People who have lived in the same house for a long time can start the process by cleaning out the garage and the basement, and each closet. It may take a few months to get everything in shape for a move. During the cleaning and organizing process is a good time to start searching for homes on the internet and exploring open houses.
If it is time to move planing ahead can save a lot of money.
For Home buyers
The other day I was touring a home with some buyers when I noticed a camera on one of the book shelves. The camera was plugged in but I am familiar with the particular model and I don’t think anyone was watching us or recording because the little green light wasn’t blinking.
These cameras are popular as baby monitors and can be set up as motion detectors that will send an email to the owners who can activate an app on their tablet or smart phone or use a computer to get the same view the camera is getting.
In other words a homeowner could be away and watching people inside their home. The cameras can see and hear, zoom in or out and pan the room.
This picture is coming from a camera placed near the ceiling on a cabinet. It automatically adjusts to gray scale in low light situations so that it even works in the dark.
For Home Sellers
Every home should be staged before it is put on the market. Sometimes staging is just about re-arranging furniture and removing clutter and other times it is a lot more involved. Sometimes hiring a professional stager is the way to go.
However since most home buyers are using the internet to find their next home it is really a shame that some folks go through all the trouble of staging a home but don’t bother getting professional quality photographs. Buyers are attracted to the photographs of home for sale and will decide which homes to see in person based on the pictures.

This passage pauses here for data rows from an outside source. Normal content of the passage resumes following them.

With DFT (PBE), we obtain for hexagonal NaNbS2 [P6_3/mmc, no. 194] (biaxially strained by -1.2% in the (10-10) plane) a lattice constant c of 14.09 Å, a density of 4.214 g/cm³, a mean distance to the nearest neighbour of 2.572 Å, a shortest distance from Nb to its first shell of neighbours of 2.500 Å, a longest distance from Nb to its first shell of neighbours of 2.514 Å and a strain normal to the (10-10) plane of 0.661 %. Measurements on unstrained NaNbS2 (P63/mmc) find a = 3.336, c = 14.52 Å.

AuRb3K2O2Te (Pmm2, No. 25)
functional: OFR2
remark: doubtful
m_e*: 0.98 m_e

YHBrI (P-3m1, No. 164), freestanding sheet, 1 layer thick
functional: r²SCAN+rVV10
m_e*: 2.39 m_e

formula & symmetry & case & method & remark & result & experiment \\
\hline
Sr2HfTiO6 & I4/m & - & DFT-PBE & doubtful: it includes the strain energy of another functional's geometry & ΔH$_{f}$ -3.33 eV/atom & - \\
ordered Hf$_{0.5}$Zr$_{0.5}$C (10-10) surface & R-3m & film 3.8 angstroms in thickness & DFT-PBE & - & ionization potential 3.58 eV & - \\
ZrSiO & P4/nmm & - & LAK & - & average DOS within approximately ±0.4 eV of the Fermi level 0.173 states/eV per atom & - \\
α-GeSe & - & two-dimensional crystal, 3L & HSE06@PBE & - & calculated minimum direct energy gap 1.370 eV & GeSe (Pnma): smallest direct gap 1.52 eV (nanostructure, 4 layers, diffuse reflectance) \\
beta-Si$_{3}$N$_{4}$ & - & C substituting for N (site 1 of 2), 1 in every 16 substituted & DFT-PBEsol & - & unit-cell parameter a 7.710 Å; c 2.913 Å; ⟨d⟩ from the doped site to its 3 NNs 1.818 Å; change in cell volume per atom 1.421 % & - \\
LiNbO3 & R3m & - & DFT-PBEsol & - & unit-cell parameter a 5.507 Å; c 7.016 Å; crystal density 3.997 g/cc; mean nearest-neighbor separation 1.898 Å; average distance d$_{avg}$ from Li to the 3 nearest atoms 2.018 Å & LiNbO3 (point group 3m, R3c): density 4.7 g/cm³ (single crystal) \\
BN & Fmm2 & two-dimensional crystal, 4L & r2SCAN+rVV10 & - & CBM depth below vacuum 1.71 eV & BN (cubic, F-43m): electron affinity -0.3 eV \\
NiO & R-3m & - & DFT-PBEsol & - & largest local spin magnetic moment μ$_{spin}$ 1.261 Bohr magnetons & ordered moment 2 μB (rhombohedral, for Ni, neutron diffraction) \\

Few people will ever know how well staged your home is if it isn’t marketed on the internet and internet marketing is all about photographs and words.
Home sellers should always insist on professional photography.
It is Friday and fridays are for fun. Today I am just going to share some pictures of summer. I have been too busy to enjoy much of it and am looking forward to a camping trip in August and a few days up on the north shore in September.
Here are some pictures of summer here in St. Paul. All of them were taken right here in St. Paul. There are plenty of parks and places to go to enjoy the great out doors.
For Home Sellers
We call it the “hogger” when a real estate agent sells a house and represents both the seller and the buyer. Some real estate agents will go to great lengths to get both sides of the sale because if there is no buyers agent then the listing agent makes almost twice as much money.
We call it dual agency and I have written about it a few times and I am not fan.
last spring there was a home on the market and I had a cash buyer who was interested in looking at it. The home was put in a temporarily not available to show status the day after it was listed so I sent the agent an email asking when I could show it to my buyer.
I also left a voice mail message. The agent got back to me a week later and told me the home was sold.
I looked it up after it sold and found that it was on the market for two days and that the seller did not get the asking price and has to pay some of the buyers closing costs. I also saw that the listing agent represented the buyer. In other words the listing agent “hogged” the sale and my buyer never got a shot at it.
Did the seller come out ahead? I don’t think so. My buyer probably would have paid the asking price and since he was paying cash he would not have been asking anyone to pay his closing costs either. The listing agent would have made a lot less money if the seller had accepted my buyers cash offer.
I don’t think it is a good idea for sellers to accept a less than full price offer on their home if it has only been on the market for one day and if the listing agent is also representing the buyer. Wait another day and insist that more people see the property before an offer is accepted. Sometimes the first offer is the best and only offer but it is still best to give more than one person the opportunity to write an offer.
On the other hand home sellers who want their agent to come our ahead should let the agent prevent other agents from showing the property or writing offers in it. I guess it depends upon what the sellers true goal is.